Maybe it's because I'm a Londoner - that I moved to Nice.

by Ted Welch (tedwelch-at-mac-dot-com) on Mon Jan 21st, 2008 at 07:27:57 PM EST
[ Parent ]
Well Edmund Wilson might just be onto something, but it's probably still overstated. I'm fairly certain Stevens had emotions in pretty much equal proportions to the rest of us. However, it's true that Stevens struggled to maintain an appropriate 'emotional' distance in his work. His playfulness and irony no doubt help that sense of emotional dryness, as is true for many Post-Modern poets. Try John Ashbury--who was unsurprisingly influenced by Stevens -- if you want to get a real sense of what emotional aridity might mean in a contemporary poem. By comparison, Stevens is a positive water falls.

Of course, an emotional aridity, is not nearly the same thing as "achiev[ing] little beyond an amusing preciosity" so I'm not sure we are dealing with the same criticisms at all. Undermeyer's main gripe is the obscurity of Stevens word play, as I read it: "His is a reticence which results in determined obscurity, an obscurity of intention as well as an uncertainty of communication.
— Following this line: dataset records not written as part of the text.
Relaxed surfaces of CuLiO2La2Se2 (P4/nmm)

Miller indices refer to the conventional cell with roughly a = 4.1 Å, c = 17.8 Å. A slab's termination, or an adsorbate's site, needn't be the most stable one. Unless it was free, the lattice is the bulk crystal's, which may come from another functional.

A (104) slab (8 Cu, 16 La, 8 Li, 16 O and 16 Se atoms), relaxed in r2SCAN:
64
Lattice="4.074 0 0 0 24.2048 0 0 0 26.2998" pbc="T T F"
O 3.055 2.53 7.886
Li 3.055 8.588 7.883
O 3.055 14.744 7.995
Se 3.055 6.071 8.349
Se 3.055 18.21 8.325
Cu 3.055 20.593 8.53
La 3.055 0.33 8.645
La 1.018 3.47 8.608
Se 1.018 9.874 8.739
La 3.055 12.525 8.727
La 1.018 15.66 8.738
Se 1.018 21.886 8.763
Li 1.018 7.213 9.246
O 1.018 1.218 9.372
Cu 1.018 19.191 9.413
O 1.018 13.413 9.466
Li 3.055 5.928 10.824
Cu 3.055 18.024 10.773
O 3.055 24.074 10.904
O 3.055 12.068 10.977
Se 3.055 3.411 11.366
Se 3.055 15.581 11.413
La 3.055 9.753 11.582
La 3.055 21.767 11.553
La 1.018 0.761 11.76
La 1.018 12.972 11.849
Se 1.018 7.086 11.891
Se 1.018 19.132 11.902
Li 1.018 4.57 12.373
O 1.018 10.664 12.414
Cu 1.018 16.69 12.384
O 1.018 22.678 12.391
Li 3.055 3.177 13.927
O 3.055 9.275 13.909
Cu 3.055 15.263 13.916
O 3.055 21.288 13.886
Se 3.055 0.662 14.409
Se 3.055 12.821 14.398
La 3.055 6.987 14.54
La 3.055 18.981 14.451
La 1.018 10.186 14.747
La 1.018 22.2 14.717
Se 1.018 4.337 14.934
Se 1.018 16.372 14.887
O 1.018 19.884 15.323
O 1.018 7.879 15.396
Li 1.018 1.82 15.476
Cu 1.018 13.929 15.527
O 3.055 18.54 16.834
O 3.055 6.53 16.927
Cu 3.055 12.762 16.887
Li 3.055 0.535 17.054
Se 3.055 10.067 17.537
La 3.055 16.292 17.562
La 1.018 19.428 17.573
Se 3.055 22.078 17.561
La 3.055 4.278 17.692
La 1.018 7.418 17.655
Cu 1.018 11.359 17.769
Se 1.018 1.677 17.95
Se 1.018 13.743 17.975
O 1.018 17.209 18.305
O 1.018 5.218 18.414
Li 1.018 23.365 18.417

A (103) slab (8 Cu, 16 La, 8 Li, 16 O and 16 Se atoms), relaxed in r2SCAN:
64
Lattice="4.074 0 0 0 21.6724 0 0 0 29.0656" pbc="T T F"
O 3.055 8.119 7.907
Se 3.055 11.708 7.885
La 1.018 9.147 8.481
Li 3.055 2.133 8.684
La 3.055 6.074 9.004
Cu 1.018 12.312 8.966
Se 1.018 3.504 9.375
O 3.055 17.881 9.466
Se 3.055 21.413 9.5
O 1.018 7.072 9.607
La 1.018 18.899 10.054
Li 1.018 0.988 10.243
Cu 3.055 11.722 10.355
La 3.055 15.795 10.471
O 1.018 16.75 11.089
Se 1.018 13.265 11.172
O 3.055 5.976 11.31
Se 3.055 9.466 11.264
Cu 1.018 10.862 11.82
La 1.018 6.99 12.025
Li 3.055 21.595 11.97
La 3.055 3.776 12.24
O 3.055 15.631 12.792
Se 3.055 19.18 12.82
Se 1.018 1.204 12.882
O 1.018 4.801 12.937
La 1.018 16.624 13.521
La 3.055 13.429 13.748
Li 1.018 20.455 13.674
Cu 3.055 9.53 13.771
Se 1.018 10.866 14.408
O 1.018 14.446 14.464
O 3.055 3.626 14.602
Se 3.055 7.206 14.657
La 1.018 4.643 15.318
Cu 1.018 8.543 15.294
Li 3.055 19.289 15.392
La 3.055 1.448 15.544
O 3.055 13.271 16.128
Se 3.055 16.868 16.184
Se 1.018 20.565 16.245
O 1.018 2.441 16.273
La 1.018 14.296 16.826
La 3.055 11.082 17.04
Li 1.018 18.149 17.095
Cu 3.055 7.21 17.246
Se 1.018 8.607 17.801
O 1.018 12.096 17.756
Se 3.055 4.807 17.893
O 3.055 1.322 17.977
La 1.018 2.278 18.594
Cu 1.018 6.35 18.711
Li 3.055 17.085 18.823
La 3.055 20.846 19.011
O 3.055 11 19.458
O 1.018 0.191 19.6
Se 1.018 18.332 19.566
Se 3.055 14.568 19.691
Cu 3.055 5.76 20.099
La 1.018 11.998 20.061
Li 1.018 15.939 20.382
La 3.055 8.925 20.584
Se 1.018 6.364 21.18
O 1.018 9.954 21.158

A (102) slab (6 Cu, 12 La, 6 Li, 12 O and 12 Se atoms), relaxed in r2SCAN:
48
Lattice="4.074 0 0 0 19.6648 0 0 0 25.9999" pbc="T T F"
La 3.055 1.382 8.012
La 3.055 11.356 8.057
O 1.018 2.372 8.203
O 1.018 12.335 8.286
Li 3.055 7.506 8.402
Se 1.018 8.956 8.775
Se 1.018 18.725 8.863
Cu 3.055 17.49 9.063
Se 3.055 15.199 9.61
Se 3.055 5.368 9.664
O 3.055 1.84 10.165
Li 1.018 6.732 10.18
O 3.055 11.751 10.225
Cu 1.018 16.466 10.394
La 1.018 3.043 10.562
La 1.018 12.955 10.651
La 3.055 19.568 11.625
La 3.055 9.795 11.653
O 1.018 1.072 12.033
Cu 3.055 15.836 12.009
Li 3.055 6.016 12.079
O 1.018 10.964 12.058
Se 1.018 7.457 12.707
Se 1.018 17.234 12.751
Se 3.055 13.656 13.249
Se 3.055 3.768 13.293
O 3.055 0.261 13.941
Li 1.018 5.208 13.921
O 3.055 10.152 13.967
Cu 1.018 15.053 13.991
La 1.018 1.429 14.347
La 1.018 11.321 14.375
La 3.055 17.935 15.349
La 3.055 8.182 15.438
Cu 3.055 14.423 15.606
Li 3.055 4.493 15.82
O 1.018 9.385 15.835
O 1.018 19.138 15.775
Se 1.018 5.857 16.336
Se 1.018 15.691 16.39
Cu 1.018 13.399 16.937
Se 3.055 12.165 17.137
Se 3.055 2.268 17.225
Li 1.018 3.718 17.598
O 3.055 18.554 17.714
O 3.055 8.852 17.797
La 1.018 19.533 17.943
La 1.018 9.843 17.988

A (118) slab (12 Cu, 24 La, 12 Li, 24 O and 24 Se atoms), relaxed in r2SCAN:
96
Lattice="5.7615 0 0 0 29.1793 0 0 0 25.1435" pbc="T T F"
Se 0 1.019 7.806
Se 0 15.641 7.88
Li 1.296 3.138 8.091
Li 4.466 3.138 8.091
La 0 8.834 8.132
La 0 23.269 8.118
O 1.344 25.114 8.183
O 4.417 25.114 8.183
Se 0 5.355 8.321
O 1.348 10.684 8.252
O 4.413 10.684 8.252
Se 0 19.76 8.423
La 0 26.893 8.428
La 0 12.447 8.564
Cu 1.212 17.623 8.655
Cu 4.549 17.623 8.655
Se 2.881 13.494 9.699
Se 2.881 27.926 9.68
Li 1.46 0.88 9.787
Li 4.301 0.88 9.787
La 2.881 6.346 9.842
O 1.453 8.291 9.824
O 4.309 8.291 9.824
O 1.452 22.737 9.817
O 4.31 22.737 9.817
La 2.881 20.784 9.898
La 2.881 24.714 9.898
La 2.881 10.265 9.956
Cu 1.321 15.421 9.967
Cu 4.44 15.421 9.967
Se 2.881 3.045 10.11
Se 2.881 17.507 10.336
Se 0 25.754 11.344
Se 0 11.215 11.415
La 0 4.106 11.528
La 0 18.61 11.621
O 1.44 6.011 11.653
O 4.322 6.011 11.653
La 0 7.903 11.723
Cu 1.422 13.268 11.683
Cu 4.34 13.268 11.683
O 1.445 20.513 11.73
O 4.316 20.513 11.73
La 0 22.383 11.729
Li 1.44 27.858 11.72
Li 4.322 27.858 11.72
Se 0 0.751 12.019
Se 0 15.286 12.132
Se 2.881 8.944 13.011
Se 2.881 23.479 13.125
La 2.881 1.848 13.414
O 1.435 3.718 13.413
O 4.326 3.718 13.413
La 2.881 16.327 13.421
Li 1.441 25.551 13.424
Li 4.321 25.551 13.424
La 2.881 5.62 13.522
Cu 1.459 10.963 13.46
Cu 4.303 10.963 13.46
O 1.441 18.219 13.49
O 4.321 18.219 13.49
La 2.881 20.125 13.615
Se 2.881 13.015 13.729
Se 2.881 27.655 13.799
Se 0 6.723 14.808
Se 0 21.185 15.034
La 0 3.446 15.245
Cu 1.559 8.809 15.176
Cu 4.202 8.809 15.176
La 0 13.965 15.187
La 0 28.695 15.246
O 1.429 1.493 15.327
O 4.332 1.493 15.327
O 1.428 15.939 15.32
O 4.334 15.939 15.32
La 0 17.885 15.302
Se 0 10.736 15.444
Li 1.42 23.35 15.357
Li 4.341 23.35 15.357
Se 0 25.484 15.463
Cu 1.668 6.607 16.489
Cu 4.093 6.607 16.489
La 2.881 11.783 16.579
Se 2.881 4.471 16.72
La 2.881 26.517 16.715
Se 2.881 18.875 16.823
O 1.533 13.546 16.892
O 4.229 13.546 16.892
La 2.881 0.961 17.026
La 2.881 15.396 17.011
O 1.537 28.295 16.961
O 4.225 28.295 16.961
Li 1.585 21.092 17.053
Li 4.176 21.092 17.053
Se 2.881 8.589 17.264
Se 2.881 23.211 17.337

There are, in fact, many pages in `Harmonium' which lead one to doubt whether its author even cares to communicate in a tongue familiar to the reader..."
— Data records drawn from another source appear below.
Relaxed structures: Pnnm PtO2(110) on P42/mnm SnO2(100)

3 cells of PtO2(110) on 4 of SnO2(100), with [1-10] along [001]; the film is strained by +0.4% and +0.4% in the plane and +0.1% along its normal. The learned potential PET-MAD placed the film on the substrate, for up to three pairs of terminations. DFT then relaxed up to 6 Å on each side of the interface, with the rest of the substrate held and the rest of the film rigid, and the same atoms of each slab alone.

The interface (148 O, 42 Pt and 32 Sn atoms), relaxed in r2SCAN+rVV10:
222
Lattice="6.4097 0 0 0 9.5039 0 0 0 56" pbc="T T F"
O 3.204 1.725 7.382
O 6.409 1.725 7.382
O 3.204 6.477 7.382
O 6.409 6.477 7.382
Sn 1.601 2.321 8.416
Sn 4.806 2.321 8.416
Sn 1.601 7.073 8.416
Sn 4.806 7.073 8.416
O 0 3.425 9.275
O 3.205 3.425 9.275
O 0 8.177 9.275
O 3.205 8.177 9.275
O 1.601 0.973 9.933
O 4.806 0.973 9.933
O 1.601 5.725 9.933
O 4.806 5.725 9.933
Sn 3.203 0.005 10.818
Sn 6.408 0.005 10.818
Sn 3.203 4.757 10.818
Sn 6.408 4.757 10.818
O 1.601 3.822 11.725
O 4.806 3.822 11.725
O 1.601 8.574 11.725
O 4.806 8.574 11.725
O 0 1.451 12.277
O 3.205 1.451 12.277
O 0 6.203 12.277
O 3.205 6.203 12.277
Sn 1.602 2.376 13.19
Sn 4.807 2.376 13.19
Sn 1.602 7.128 13.19
Sn 4.807 7.128 13.19
O 0 3.3 14.113
O 3.205 3.3 14.113
O 0 8.052 14.113
O 3.205 8.052 14.113
O 1.602 0.923 14.642
O 4.807 0.923 14.642
O 1.602 5.676 14.642
O 4.807 5.676 14.642
Sn 0 0 15.566
Sn 3.205 0 15.566
Sn 0 4.752 15.566
Sn 3.205 4.752 15.566
O 1.602 3.828 16.489
O 4.807 3.828 16.489
O 1.602 8.58 16.489
O 4.807 8.58 16.489
O 0 1.452 17.018
O 3.205 1.452 17.018
O 0 6.204 17.018
O 3.205 6.204 17.018
Sn 1.602 2.376 17.942
Sn 4.807 2.376 17.942
Sn 1.602 7.128 17.942
Sn 4.807 7.128 17.942
O 0 3.3 18.865
O 3.205 3.3 18.865
O 0 8.052 18.865
O 3.205 8.052 18.865
O 1.602 0.923 19.394
O 4.807 0.923 19.394
O 1.602 5.676 19.394
O 4.807 5.676 19.394
Sn 0 0 20.318
Sn 3.205 0 20.318
Sn 0 4.752 20.318
Sn 3.205 4.752 20.318
O 1.596 3.785 21.152
O 4.817 3.809 21.238
O 1.595 8.55 21.188
O 4.813 8.56 21.214
O 3.228 1.388 21.829
O 6.381 1.418 21.804
O 3.234 6.15 21.841
O 6.38 6.186 21.805
Sn 1.597 2.322 22.604
Sn 1.584 7.107 22.652
Sn 4.829 7.211 22.739
Sn 4.826 2.456 22.786
O 3.096 3.399 23.412
O 0.144 3.389 23.516
O 3.136 8.129 23.466
O 0.074 8.156 23.593
O 4.805 1.015 24.178
O 1.585 5.758 24.226
O 4.866 5.904 24.323
O 1.561 1.06 24.375
Sn 3.287 4.734 24.897
Sn 3.184 9.464 24.959
Sn 0.009 4.675 25.114
Sn 6.361 9.487 25.219
O 4.778 3.502 25.328
O 4.698 8.488 25.665
O 1.75 8.613 26.165
O 1.859 4.351 26.261
O 5.928 1.364 26.98
O 5.796 4.831 27.096
O 6.049 7.854 27.314
O 3.509 6.314 27.785
O 3.556 0.005 27.909
O 3.531 3.103 27.861
Pt 5.543 3.116 28.212
Pt 2.276 4.695 28.222
Pt 2.265 7.956 28.17
Pt 2.332 1.566 28.291
Pt 5.525 6.318 28.347
Pt 5.565 9.443 28.347
O 1.092 3.124 28.608
O 1.105 6.3 28.603
O 1.12 9.502 28.699
O 5.18 1.582 29.44
O 5.138 4.649 29.45
O 5.119 7.884 29.539
O 2.615 4.724 30.208
O 2.599 7.853 30.184
O 2.629 1.542 30.273
O 0.283 6.289 31.14
O 0.295 3.123 31.152
O 0.281 9.456 31.168
Pt 5.481 1.549 31.43
Pt 2.287 3.129 31.434
Pt 5.479 4.696 31.427
Pt 2.28 6.29 31.415
Pt 2.279 9.449 31.426
Pt 5.472 7.872 31.459
O 4.268 3.124 31.741
O 4.262 6.282 31.731
O 4.263 9.462 31.735
O 1.985 1.537 32.636
O 1.985 4.705 32.636
O 1.985 7.873 32.636
O 5.788 1.545 33.408
O 5.788 4.713 33.408
O 5.788 7.881 33.408
O 3.497 3.12 34.318
O 3.497 6.288 34.318
O 3.497 9.456 34.318
Pt 2.275 1.542 34.619
Pt 5.481 3.125 34.619
Pt 2.275 4.71 34.619
Pt 5.481 6.293 34.619
Pt 2.275 7.878 34.619
Pt 5.481 9.461 34.619
O 1.054 3.131 34.926
O 1.054 6.299 34.926
O 1.054 9.467 34.926
O 5.173 1.537 35.83
O 5.173 4.705 35.83
O 5.173 7.873 35.83
O 2.566 1.545 36.601
O 2.566 4.713 36.601
O 2.566 7.881 36.601
O 0.275 3.12 37.512
O 0.275 6.288 37.512
O 0.275 9.456 37.512
Pt 5.463 1.542 37.812
Pt 2.259 3.125 37.812
Pt 5.463 4.71 37.812
Pt 2.259 6.293 37.812
Pt 5.463 7.878 37.812
Pt 2.259 9.461 37.812
O 4.243 3.131 38.12
O 4.243 6.299 38.12
O 4.243 9.467 38.12
O 1.952 1.537 39.023
O 1.952 4.705 39.023
O 1.952 7.873 39.023
O 5.754 1.545 39.794
O 5.754 4.713 39.794
O 5.754 7.881 39.794
O 3.463 3.12 40.705
O 3.463 6.288 40.705
O 3.463 9.456 40.705
Pt 2.242 1.542 41.006
Pt 5.447 3.125 41.006
Pt 2.242 4.71 41.006
Pt 5.447 6.293 41.006
Pt 2.242 7.878 41.006
Pt 5.447 9.461 41.006
O 1.021 3.131 41.313
O 1.021 6.299 41.313
O 1.021 9.467 41.313
O 5.14 1.537 42.217
O 5.14 4.705 42.217
O 5.14 7.873 42.217
O 2.533 1.545 42.988
O 2.533 4.713 42.988
O 2.533 7.881 42.988
O 0.252 3.127 43.909
O 0.252 6.295 43.909
O 0.252 9.463 43.909
Pt 5.442 1.544 44.2
Pt 2.24 3.128 44.197
Pt 5.442 4.712 44.2
Pt 2.24 6.296 44.197
Pt 5.442 7.879 44.2
Pt 2.24 9.464 44.197
O 4.221 3.127 44.502
O 4.221 6.295 44.502
O 4.221 9.463 44.502
O 1.953 1.543 45.408
O 1.953 4.711 45.408
O 1.953 7.879 45.408
O 5.735 1.547 46.154
O 5.735 4.715 46.154
O 5.735 7.883 46.154
O 3.55 3.132 47.349
O 3.55 6.3 47.349
O 3.55 9.468 47.349
Pt 2.324 1.548 47.403
Pt 5.539 3.131 47.401
Pt 2.324 4.716 47.403
Pt 5.539 6.299 47.401
Pt 2.324 7.884 47.403
Pt 5.539 9.467 47.401
O 1.111 3.131 47.7
O 1.111 6.298 47.7
O 1.111 9.466 47.7
O 5.42 1.545 48.593
O 5.42 4.713 48.593
O 5.42 7.881 48.593

The strained slab of Pnnm PtO2(110) alone (84 O and 42 Pt atoms), relaxed in r2SCAN+rVV10:
126
Lattice="6.4097 0 0 0 9.5039 0 0 0 35.84" pbc="T T F"
O 5.416 1.544 7.117
O 5.416 4.712 7.117
O 5.416 7.88 7.117
O 3.376 3.128 8.08
O 3.377 6.296 8.08
O 3.377 9.464 8.08
O 0.947 3.128 8.198
O 0.947 6.296 8.198
O 0.947 9.464 8.198
Pt 5.366 3.128 8.319
Pt 5.366 6.296 8.32
Pt 5.366 9.464 8.32
Pt 2.163 1.544 8.375
Pt 2.163 4.712 8.375
Pt 2.163 7.88 8.375
O 5.253 1.544 9.56
O 5.253 4.712 9.56
O 5.253 7.88 9.56
O 2.59 1.543 10.348
O 2.59 4.711 10.348
O 2.59 7.879 10.348
O 0.347 3.129 11.197
O 0.347 6.297 11.197
O 0.347 9.465 11.197
Pt 5.528 1.545 11.527
Pt 5.529 4.714 11.527
Pt 5.529 7.882 11.527
Pt 2.326 3.127 11.557
Pt 2.326 6.295 11.557
Pt 2.326 9.463 11.557
O 4.317 3.129 11.845
O 4.317 6.297 11.845
O 4.317 9.465 11.845
O 2.031 1.542 12.745
O 2.031 4.71 12.745
O 2.031 7.878 12.745
O 5.834 1.55 13.517
O 5.834 4.718 13.517
O 5.834 7.886 13.517
O 3.543 3.126 14.427
O 3.543 6.294 14.427
O 3.543 9.462 14.427
Pt 2.322 1.548 14.728
Pt 5.527 3.131 14.728
Pt 2.322 4.716 14.728
Pt 5.527 6.298 14.728
Pt 2.322 7.884 14.728
Pt 5.527 9.466 14.728
O 1.101 3.136 15.035
O 1.101 6.304 15.035
O 1.101 9.472 15.035
O 5.22 1.542 15.939
O 5.22 4.71 15.939
O 5.22 7.878 15.939
O 2.613 1.55 16.71
O 2.613 4.718 16.71
O 2.613 7.886 16.71
O 0.322 3.126 17.621
O 0.322 6.294 17.621
O 0.322 9.462 17.621
Pt 5.51 1.548 17.921
Pt 2.306 3.131 17.921
Pt 5.51 4.716 17.921
Pt 2.306 6.298 17.921
Pt 5.51 7.884 17.921
Pt 2.306 9.466 17.921
O 4.289 3.136 18.228
O 4.289 6.304 18.228
O 4.289 9.472 18.228
O 1.998 1.542 19.132
O 1.998 4.71 19.132
O 1.998 7.878 19.132
O 5.801 1.55 19.903
O 5.801 4.718 19.903
O 5.801 7.886 19.903
O 3.51 3.126 20.814
O 3.51 6.294 20.814
O 3.51 9.462 20.814
Pt 2.288 1.548 21.115
Pt 5.494 3.131 21.115
Pt 2.288 4.716 21.115
Pt 5.494 6.298 21.115
Pt 2.288 7.884 21.115
Pt 5.494 9.466 21.115
O 1.068 3.136 21.422
O 1.068 6.304 21.422
O 1.068 9.472 21.422
O 5.186 1.542 22.326
O 5.186 4.71 22.326
O 5.186 7.878 22.326
O 2.579 1.55 23.097
O 2.579 4.718 23.097
O 2.579 7.886 23.097
O 0.298 3.133 24.018
O 0.298 6.301 24.018
O 0.298 9.469 24.018
Pt 5.489 1.549 24.309
Pt 2.287 3.133 24.306
Pt 5.489 4.717 24.309
Pt 2.287 6.301 24.306
Pt 5.489 7.885 24.309
Pt 2.287 9.469 24.306
O 4.267 3.132 24.611
O 4.267 6.301 24.611
O 4.267 9.468 24.611
O 1.999 1.549 25.517
O 1.999 4.717 25.517
O 1.999 7.885 25.517
O 5.782 1.552 26.263
O 5.782 4.72 26.263
O 5.782 7.888 26.263
Pt 2.37 1.554 27.512
O 3.596 3.138 27.458
Pt 5.586 3.136 27.51
Pt 2.37 4.722 27.512
O 3.596 6.305 27.458
Pt 5.586 6.304 27.51
Pt 2.37 7.89 27.512
O 3.596 9.473 27.458
Pt 5.586 9.472 27.51
O 1.157 3.136 27.809
O 1.157 6.304 27.809
O 1.157 9.472 27.809
O 5.466 1.551 28.702
O 5.466 4.719 28.702
O 5.466 7.887 28.702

Wilson is complaining about Stevens emotional thinness, but I think he finds Stevens quite lucid ("Knowing") or at least trust that Stevens is actually saying something of note, significantly different (and considerably less disparaging) than Undermeyer's critique..."His gift for combining words is fantastic but sure: even when you do not know what he is saying, you know that he is saying it well."

by delicatemonster (delicatemons@delicatemonster.com) on Mon Jan 21st, 2008 at 10:10:20 PM EST
[ Parent ]
Oh yeah, and kayakers too...

by delicatemonster (delicatemons@delicatemonster.com) on Sun Jan 20th, 2008 at 06:21:06 PM EST
[ Parent ]
It has been an exceptionally mild year in my mountain town in Japan.  There were reports of a bit of snow while I was away for the holidays, but none before or since.  Only for last week has it really been seriously cold.

However, even when it was only moderately cold, it was still cold enough that one of my favorite local pastimes, sitting in front of the local 7-11 on plastic egg crates and drinking beer, has been impossible.

Unless it snows, there is nothing even vaguely picturesque about winter in this area.  It is simply uglier than at any other time of the year, without fail.  Thus, I shall not post any pictures.

by Zwackus on Mon Jan 21st, 2008 at 12:55:15 AM EST
Looks lovely.  We got a good snow on Thursday, but nothing since.  It does look like the Potomac froze a bit last night, though, so winter us clearly here.

Be nice to America. Or we'll bring democracy to your country.